→ **TASK 1**
According to the text on agricultural imports, by what percentage did the average importation of hogs rise?
→ **TASK 2**
Using the text on agricultural imports, explain in one to three sentences why many farmers in the Cordillera left their potatoes to rot in the fields.

→ **DOCUMENT SECTION**

As average vegetable imports rose by 169%, vegetable farmers in the Cordillera and Central Luzon found themselves victims of the lopsided and unjust global trading regime.

Prior to globalization, farmers in the Cordillera were encouraged to plant potatoes. When the market was flooded with cheap potato imports, farmers found no buyers for their produce. Many left their potatoes to rot in the fields.

Poultry and livestock subsection

The US twice brought to the attention of the WTO Dispute Settlement Body (DSB) certain measures like delays in granting of import licenses that allegedly impeded the entry of American hog and poultry into the country and accused the government of violating its WTO commitments. The US move was supported by the EU which was also interested in the Philippine market.
The dispute was settled with the government conceding to the US request at the expense of local producers. As a result, the average importation of hogs rose by 1,700% and poultry by 1,200%.

→ **DATA EXTRACT**
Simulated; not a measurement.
{"formula": "Ca2Pt3Si", "space_group": "P6_3/mmc", "property": "relaxed structure and formation energy", "method": {"name": "r²SCAN", "program": "our DFT code", "known_error": "On alloys and other crystals with few anions or none in our tests, it missed measured formation enthalpies by 0.05 eV per atom and volumes by 1.5% on average. Its competing phases and elements may have used any of our builds. Put on one zero, their energies agreed within 0.13 meV per atom in nine of ten, but about one magnetic run in fifty ended in another state."}, "notes": ["A learned potential took the relaxation's first steps, and DFT finished it. No distortion of lower symmetry was looked for, except any that an order of spins or orbitals brings, so the crystal may be unstable against one.", "The values with spin–orbit coupling rest on a further run, with no atom moved. All the others leave it out. In our tests on six compounds, our DFT code and VASP differed by 0.01 eV per atom on average in the coupling's effect on the formation energy.", "The hull is built from a list of measured and predicted phases of these elements, in the same method. Most of those were relaxed by a learned potential and then loosely by DFT, which in a few left the potential's cell as it was.", "In our tests the cohesive energies of 22 transition metals missed by 0.4 eV per atom on average, and a compound carries its elements' errors in proportion.", "The states at the Fermi level are averaged over about 0.1 eV.", "The formation energy is relative to fcc Ca, fcc Pt and diamond Si."], "caution": "Some of these results are doubtful; see the notes after them.", "values": {"formation_energy_eV_per_atom": -1.03, "energy_above_hull_meV_per_atom": 40, "cohesive_energy_eV_per_atom": 5.34, "band_gap_eV": 0.0, "states_at_fermi_level_per_eV_per_atom": 0.5, "unenhanced_sommerfeld_coefficient_mJ_per_K2_per_mol_of_atoms": 1.18, "density_g_per_cm3": 10.73, "volume_Å3_per_atom": 17.89, "magnetic_order": "none", "formation_energy_with_spin_orbit_eV_per_atom": -1.009, "band_gap_with_spin_orbit_eV": 0.0, "states_at_fermi_level_with_spin_orbit_per_eV_per_atom": 0.47, "dimensions_of_bonding": 3, "is_polar": false, "nearest_neighbours_Å": {"Pt–Si": 2.58, "Ca–Pt": 3.0}, "neighbours": {"Ca": "9 Pt (3 at 3.00 and 6 at 3.15 Å), 4 Ca (1 at 3.02 and 3 at 3.36 Å) and 3 Si at 3.24 Å", "Pt": "2 Si at 2.58 Å, 4 Pt (2 at 2.76 and 2 at 2.78 Å) and 6 Ca (2 at 3.00 and 4 at 3.15 Å)", "Si": "6 Pt at 2.58 Å and 6 Ca at 3.24 Å [icosahedron]"}, "lowest_mixture_of_other_formulas": [{"formula": "Ca2Pt2Si", "space_group": "Fdd2", "share_of_atoms": 0.417, "formation_energy_eV_per_atom": -1.088, "structure_is_by_analogy": true}, {"formula": "CaPt2Si", "space_group": "Cmcm", "share_of_atoms": 0.333, "formation_energy_eV_per_atom": -1.082, "structure_is_from": "our own calculations"}, {"formula": "CaPt2", "space_group": "Fd-3m", "share_of_atoms": 0.25, "formation_energy_eV_per_atom": -1.024, "structure_is_from": "the Materials Project"}], "energy_above_that_mixture_meV_per_atom": 40}, "structure": {"cell": {"a": 5.534, "c": 8.095}, "sites": [["Ca", "4f", "1/3", "2/3", 0.0637], ["Pt", "6h", 0.8327, 0.6654, 0.25], ["Si", "2a", 0, 0, 0]], "relaxed_in": "r²SCAN", "before_relaxation": {"source": "a calculated one from the Alexandria database", "space_group": "P6_3/mmc", "cell": {"a": 5.569, "c": 8.154}, "sites": [["Ca", "4f", "1/3", "2/3", 0.0635], ["Pt", "6h", 0.8323, 0.6646, 0.25], ["Si", "2a", 0, 0, 0]]}}, "notes_on_the_results": {"notes": ["Another structure of this formula, one from OQMD in space group R-3m, lies 35 meV per atom below the crystal. That structure has a formation energy of −1.065 eV per atom and 17.9 Å³ per atom, and is listed with 6 atoms in its primitive cell. On its own mesh of k-points, that structure's gap is zero in r²SCAN.", "No lower state came from starting with parallel spins."]}, "run_times": {"relaxation_and_ground_state": ["The learned potential PET-MAD, first guess at the structure, which DFT may not use (12 atoms): 11 s on 4 vCPUs (AMD EPYC).", "Our DFT code, r²SCAN single point, 5 runs (12 atoms): from 15 s (486 k-points) to 41 s (245 k-points, spin-polarised, light settings) on 4 vCPUs, summing to 2.3 min.", "Our DFT code, r²SCAN relaxation, 2 runs (12 atoms): 9 s (486 k-points, 4 steps) and 11 s (245 k-points, 5 steps) on 16 vCPUs (AMD EPYC).", "Our DFT code, r²SCAN single point with band energies (12 atoms, 245 k-points, bands at 95 k-points): 11 s on 16 vCPUs (AMD EPYC).", "Our DFT code, r²SCAN single point with density of states (12 atoms, 108 k-points, 864-point k-mesh for the density of states): 18 s on 4 vCPUs (Intel Xeon).", "Our DFT code, r²SCAN+SOC single point with density of states (12 atoms, 108 k-points, 864-point k-mesh for the density of states): 31 s on 16 vCPUs (Intel Xeon).", "Together these used 28 vCPU-minutes."]}}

→ **YOUR RESPONSE 1**
1,700%

→ **YOUR RESPONSE 2**
The market was flooded with cheap potato imports, so the farmers found no buyers for their produce.